REQUIRED ACTION: Among the entries below, take the line with "According to DFT (r2SCAN), the" and the line with "(HSE06) | 1.1 |", and output them and every line between them exactly, with nothing else.

EXCERPTED DATA:
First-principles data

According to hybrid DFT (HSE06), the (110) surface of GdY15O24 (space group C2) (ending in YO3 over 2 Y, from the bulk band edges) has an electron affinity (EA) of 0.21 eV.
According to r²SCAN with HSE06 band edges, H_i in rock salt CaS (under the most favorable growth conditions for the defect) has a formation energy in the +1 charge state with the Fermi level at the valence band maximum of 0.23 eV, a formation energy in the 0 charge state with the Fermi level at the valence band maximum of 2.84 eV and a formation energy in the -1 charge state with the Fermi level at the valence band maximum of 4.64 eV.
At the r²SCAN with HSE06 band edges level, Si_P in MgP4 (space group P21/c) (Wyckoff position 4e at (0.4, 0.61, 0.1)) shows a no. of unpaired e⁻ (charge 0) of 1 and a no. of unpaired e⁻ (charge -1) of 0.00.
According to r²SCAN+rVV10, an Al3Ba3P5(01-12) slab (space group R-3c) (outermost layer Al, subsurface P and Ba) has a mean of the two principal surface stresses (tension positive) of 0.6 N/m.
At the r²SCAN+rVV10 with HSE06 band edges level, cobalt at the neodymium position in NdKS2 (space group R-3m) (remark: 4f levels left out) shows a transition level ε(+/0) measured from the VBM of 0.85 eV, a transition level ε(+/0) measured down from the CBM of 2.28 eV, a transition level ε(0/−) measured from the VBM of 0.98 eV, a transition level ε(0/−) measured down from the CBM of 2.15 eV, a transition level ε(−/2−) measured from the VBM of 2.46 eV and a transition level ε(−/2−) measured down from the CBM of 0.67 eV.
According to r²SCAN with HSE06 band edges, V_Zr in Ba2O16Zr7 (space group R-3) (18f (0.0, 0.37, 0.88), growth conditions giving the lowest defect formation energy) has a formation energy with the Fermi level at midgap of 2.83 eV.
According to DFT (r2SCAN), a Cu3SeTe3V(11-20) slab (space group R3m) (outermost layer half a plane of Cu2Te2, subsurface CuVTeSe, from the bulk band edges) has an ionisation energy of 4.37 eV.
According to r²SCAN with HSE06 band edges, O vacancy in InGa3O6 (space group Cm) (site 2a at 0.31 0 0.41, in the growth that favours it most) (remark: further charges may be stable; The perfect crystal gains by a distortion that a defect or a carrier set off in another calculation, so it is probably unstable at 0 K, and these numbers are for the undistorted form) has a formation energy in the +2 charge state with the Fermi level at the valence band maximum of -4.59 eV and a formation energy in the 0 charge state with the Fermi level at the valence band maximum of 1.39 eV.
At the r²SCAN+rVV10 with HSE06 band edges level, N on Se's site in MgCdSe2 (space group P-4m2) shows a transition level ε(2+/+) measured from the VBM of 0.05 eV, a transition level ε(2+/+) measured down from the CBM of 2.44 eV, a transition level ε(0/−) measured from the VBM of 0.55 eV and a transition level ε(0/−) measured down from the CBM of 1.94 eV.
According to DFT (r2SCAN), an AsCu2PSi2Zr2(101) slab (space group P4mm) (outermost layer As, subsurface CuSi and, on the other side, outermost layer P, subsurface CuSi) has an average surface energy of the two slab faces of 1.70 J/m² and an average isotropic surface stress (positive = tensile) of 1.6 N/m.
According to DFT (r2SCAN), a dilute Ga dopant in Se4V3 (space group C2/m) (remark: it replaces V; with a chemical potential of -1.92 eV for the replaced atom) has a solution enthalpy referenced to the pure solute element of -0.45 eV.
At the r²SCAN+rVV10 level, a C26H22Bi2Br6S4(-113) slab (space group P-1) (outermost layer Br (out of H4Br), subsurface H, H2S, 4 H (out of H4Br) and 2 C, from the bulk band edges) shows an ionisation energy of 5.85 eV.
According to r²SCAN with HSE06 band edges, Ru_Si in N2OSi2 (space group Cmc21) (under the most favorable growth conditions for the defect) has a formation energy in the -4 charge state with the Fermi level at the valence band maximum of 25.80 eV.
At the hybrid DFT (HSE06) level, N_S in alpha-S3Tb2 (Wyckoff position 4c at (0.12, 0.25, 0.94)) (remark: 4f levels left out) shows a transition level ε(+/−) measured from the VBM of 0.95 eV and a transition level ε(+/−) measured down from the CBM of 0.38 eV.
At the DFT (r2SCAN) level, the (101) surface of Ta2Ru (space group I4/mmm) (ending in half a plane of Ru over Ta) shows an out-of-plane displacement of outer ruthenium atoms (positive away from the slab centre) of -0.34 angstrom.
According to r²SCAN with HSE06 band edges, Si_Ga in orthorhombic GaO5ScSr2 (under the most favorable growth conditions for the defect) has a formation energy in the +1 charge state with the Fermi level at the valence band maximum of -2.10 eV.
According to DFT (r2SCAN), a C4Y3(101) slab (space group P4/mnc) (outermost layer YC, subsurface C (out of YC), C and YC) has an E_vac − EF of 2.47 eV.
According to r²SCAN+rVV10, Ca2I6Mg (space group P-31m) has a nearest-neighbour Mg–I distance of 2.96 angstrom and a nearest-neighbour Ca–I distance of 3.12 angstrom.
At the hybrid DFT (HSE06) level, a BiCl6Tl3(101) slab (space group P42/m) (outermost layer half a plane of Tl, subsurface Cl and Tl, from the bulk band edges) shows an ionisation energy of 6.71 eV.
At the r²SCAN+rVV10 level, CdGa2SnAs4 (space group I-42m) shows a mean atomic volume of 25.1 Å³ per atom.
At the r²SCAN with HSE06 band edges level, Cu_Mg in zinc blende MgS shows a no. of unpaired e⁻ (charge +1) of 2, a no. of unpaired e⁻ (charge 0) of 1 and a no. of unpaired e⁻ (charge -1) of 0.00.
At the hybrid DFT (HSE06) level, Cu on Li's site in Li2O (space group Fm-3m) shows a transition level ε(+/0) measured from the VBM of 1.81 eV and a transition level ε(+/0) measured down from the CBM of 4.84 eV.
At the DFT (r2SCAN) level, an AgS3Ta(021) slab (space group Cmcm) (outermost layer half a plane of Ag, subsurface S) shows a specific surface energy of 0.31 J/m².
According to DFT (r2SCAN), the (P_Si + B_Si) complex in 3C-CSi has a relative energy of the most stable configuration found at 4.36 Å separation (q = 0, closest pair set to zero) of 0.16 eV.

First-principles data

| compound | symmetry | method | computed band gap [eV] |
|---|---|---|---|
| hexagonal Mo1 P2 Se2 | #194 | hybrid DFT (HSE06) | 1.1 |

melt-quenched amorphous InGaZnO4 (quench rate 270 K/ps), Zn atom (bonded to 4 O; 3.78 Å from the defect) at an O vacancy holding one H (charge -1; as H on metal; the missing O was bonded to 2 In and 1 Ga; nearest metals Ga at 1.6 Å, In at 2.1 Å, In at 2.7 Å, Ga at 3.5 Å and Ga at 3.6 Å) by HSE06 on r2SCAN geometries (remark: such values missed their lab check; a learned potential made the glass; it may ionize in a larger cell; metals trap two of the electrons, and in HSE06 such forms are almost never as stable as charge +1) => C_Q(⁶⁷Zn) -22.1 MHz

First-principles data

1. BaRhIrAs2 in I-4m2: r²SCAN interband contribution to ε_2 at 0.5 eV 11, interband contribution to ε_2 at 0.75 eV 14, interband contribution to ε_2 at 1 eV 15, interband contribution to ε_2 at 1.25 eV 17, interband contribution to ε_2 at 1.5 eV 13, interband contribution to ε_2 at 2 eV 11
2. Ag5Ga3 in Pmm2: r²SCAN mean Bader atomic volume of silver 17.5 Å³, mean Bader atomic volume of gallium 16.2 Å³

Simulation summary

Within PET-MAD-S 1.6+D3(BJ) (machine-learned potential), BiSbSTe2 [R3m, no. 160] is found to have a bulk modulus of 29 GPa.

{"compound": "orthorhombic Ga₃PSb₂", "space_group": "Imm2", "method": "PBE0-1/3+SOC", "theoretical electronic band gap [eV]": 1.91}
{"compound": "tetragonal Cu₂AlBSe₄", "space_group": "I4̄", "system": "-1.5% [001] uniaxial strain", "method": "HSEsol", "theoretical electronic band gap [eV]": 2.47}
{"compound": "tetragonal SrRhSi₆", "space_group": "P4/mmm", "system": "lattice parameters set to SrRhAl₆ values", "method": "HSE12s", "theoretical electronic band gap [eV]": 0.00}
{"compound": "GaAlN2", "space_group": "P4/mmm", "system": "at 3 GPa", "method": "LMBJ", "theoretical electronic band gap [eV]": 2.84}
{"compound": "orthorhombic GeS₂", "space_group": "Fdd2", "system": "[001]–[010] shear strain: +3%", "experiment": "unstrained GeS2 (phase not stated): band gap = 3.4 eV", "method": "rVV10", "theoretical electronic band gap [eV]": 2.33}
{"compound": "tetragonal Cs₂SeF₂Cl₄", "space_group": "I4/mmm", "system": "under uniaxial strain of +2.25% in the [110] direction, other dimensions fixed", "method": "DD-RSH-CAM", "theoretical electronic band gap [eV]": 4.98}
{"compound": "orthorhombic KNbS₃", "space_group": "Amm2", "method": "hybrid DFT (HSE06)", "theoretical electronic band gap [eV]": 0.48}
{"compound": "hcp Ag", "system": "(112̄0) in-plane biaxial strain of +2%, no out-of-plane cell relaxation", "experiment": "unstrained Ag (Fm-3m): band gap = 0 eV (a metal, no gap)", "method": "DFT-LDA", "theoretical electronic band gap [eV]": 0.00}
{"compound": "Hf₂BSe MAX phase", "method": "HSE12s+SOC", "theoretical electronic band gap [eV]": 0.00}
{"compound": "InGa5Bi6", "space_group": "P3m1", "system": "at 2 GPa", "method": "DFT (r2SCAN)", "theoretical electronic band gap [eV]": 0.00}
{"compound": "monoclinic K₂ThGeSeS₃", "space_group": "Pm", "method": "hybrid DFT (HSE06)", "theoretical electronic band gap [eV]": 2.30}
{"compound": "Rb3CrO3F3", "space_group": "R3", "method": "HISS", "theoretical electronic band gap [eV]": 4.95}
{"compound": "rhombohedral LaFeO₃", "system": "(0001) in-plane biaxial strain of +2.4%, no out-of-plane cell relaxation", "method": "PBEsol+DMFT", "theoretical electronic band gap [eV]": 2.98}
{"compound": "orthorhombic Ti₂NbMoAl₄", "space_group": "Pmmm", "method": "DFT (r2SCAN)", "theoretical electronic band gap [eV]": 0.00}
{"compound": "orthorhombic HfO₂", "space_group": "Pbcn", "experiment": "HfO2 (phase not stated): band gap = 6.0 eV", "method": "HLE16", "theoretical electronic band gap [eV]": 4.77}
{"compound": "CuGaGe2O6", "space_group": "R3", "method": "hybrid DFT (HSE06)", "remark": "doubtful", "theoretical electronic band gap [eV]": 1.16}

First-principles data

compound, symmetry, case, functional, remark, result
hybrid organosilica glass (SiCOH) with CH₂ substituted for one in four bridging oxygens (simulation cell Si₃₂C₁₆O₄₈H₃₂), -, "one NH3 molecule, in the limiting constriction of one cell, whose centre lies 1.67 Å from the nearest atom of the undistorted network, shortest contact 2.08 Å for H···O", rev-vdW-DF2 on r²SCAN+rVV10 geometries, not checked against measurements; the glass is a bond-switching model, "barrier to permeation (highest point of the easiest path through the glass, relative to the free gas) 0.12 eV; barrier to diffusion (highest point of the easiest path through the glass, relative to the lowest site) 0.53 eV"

OUTPUT FOR THIS EXERCISE:
According to DFT (r2SCAN), the (P_Si + B_Si) complex in 3C-CSi has a relative energy of the most stable configuration found at 4.36 Å separation (q = 0, closest pair set to zero) of 0.16 eV.

First-principles data

| compound | symmetry | method | computed band gap [eV] |
|---|---|---|---|
| hexagonal Mo1 P2 Se2 | #194 | hybrid DFT (HSE06) | 1.1 |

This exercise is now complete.